Module by: Tom Mowad, Venkat Chandrasekaran. E-mail the authors

Conclusions

Our work shows promising results in finding shifted versions of an image in a reasonably sizeable database, in addition to finding blurred and hand-drawn images. The approach of Jacobs, et al. has a significantly lower hit rate for shifted images.

Possible Future Work

While our approach is more accurate for shifted images, it is somewhat less space efficient and takes somewhat longer to compute signatures using our scheme. Therefore, something we would like to see is a transform that does the work of the 2D CDWT and the DFT together. While this doesn’t greatly effect search time, this would speed up preprocessing time by requiring only a single computation per image, and webcrawlers could be twice as effective at finding images and adding them to the database of image signatures. It could also lead to a more natural way of performing image querying.

We would also like to see how well our algorithm could be optimized, though this was not a major goal of our project.

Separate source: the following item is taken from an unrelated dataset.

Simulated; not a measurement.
{"formula": "Tl3Y2BiS6", "space_group": "C2/m", "property": "effective masses", "method": {"name": "r²SCAN+rVV10 without spin–orbit coupling or phonons, as the bare bands' conductivity masses, averaged over each edge's carriers at 300 K", "program": "The DFT code and BoltzTraP2 26.3.1", "known_error": "Without spin–orbit coupling, masses in compounds of Tl, Pb, Bi, Po or At can be far off, and in our tests on two lead chalcogenides were about four times the measured ones or more."}, "notes": ["A carrier's mass is the harmonic mean over directions.", "The distance to the next band is the least at one k-point, among the states within 0.1 eV of the edge.", "Spin–orbit coupling on its heavy atoms can change the masses markedly.", "Coordinates of k are in the reciprocal axes of the conventional cell.", "The remaining notes are on the crystal's structure and ground state.", "Without spin–orbit coupling, the gap in r²SCAN+rVV10 of a compound of Pb, Bi or Po can be far wider than the real one, as it is in PbTe and Bi₂Te₃.", "With spin–orbit coupling a gap in r²SCAN+rVV10 is usually too narrow, so it needn't be nearer the real one than the gap without."], "structure": {"cell": {"a": 6.983, "b": 12.097, "c": 7.778, "beta": 107.41}, "sites": [["Tl", "2a", 0, 0, 0], ["Tl", "4g", 0, 0.3342, 0], ["Y", "4h", 0, 0.1667, 0.5], ["Bi", "2d", 0, 0.5, 0.5], ["S", "4i", 0.2264, 0, 0.7031], ["S", "8j", 0.2386, 0.3293, 0.7036]], "relaxed_in": "r²SCAN+rVV10", "starting_structure": "a calculated one from the Alexandria database"}, "values": {"electron_mass_mₑ": 0.31, "electron_masses_by_direction_mₑ": {"at 2° from [10−1]": 0.21, "across that direction": 0.4}, "electron_density_of_states_mass_mₑ": 0.47, "effective_density_of_conduction_states_at_300_K_per_cm3": 8e+18, "conduction_bottom_at": "zone-boundary point k = (0, 1, 0)", "distance_to_the_next_conduction_band_eV": 0.94, "hole_mass_mₑ": 0.45, "hole_masses_by_direction_mₑ": {"at 3° from the normal to the ab plane": 0.29, "at 3° from a": 0.62, "along b": 0.64}, "hole_density_of_states_mass_mₑ": 0.47, "effective_density_of_valence_states_at_300_K_per_cm3": 8.2e+18, "valence_top_at": "zone-boundary point k = (0, 0, 0.5)", "distance_to_the_next_valence_band_eV": 0.96}, "ground_state": {"method": "r²SCAN+rVV10", "program": "dft", "energy_above_hull_meV_per_atom": 0, "magnetic_order": "none"}, "run_times": {"this_property": ["r²SCAN+rVV10 single point with band energies, 6 runs (12 atoms, 30 k-points): from 9 s (bands at 55 k-points) to 20 s (bands at 320 k-points) on 16 vCPUs (AMD EPYC), summing to 83 s.", "BoltzTraP2, band interpolation and Boltzmann transport (12 atoms, 2 bands, 699 irreducible k-points): 32 s on 4 vCPUs (AMD EPYC).", "Together these used 24 vCPU-minutes."]}}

For example, what kind of space versus time versus accuracy tradeoff would be made by taking the hundred highest magnitude coefficients versus the top sixty?

A final aim of potential future research could be to apply this sort of querying scheme with low resolution queries to databases of other kinds of data. Video might be an option, though it is unclear as to how the query data would be created. Music might be a more reasonable option, where the user could hum a favorite song which could be matched to a MIDI version of the song. The hum could represent a coarse-scale version of the desired song just as the query image represented a coarse-scale version of the desired image.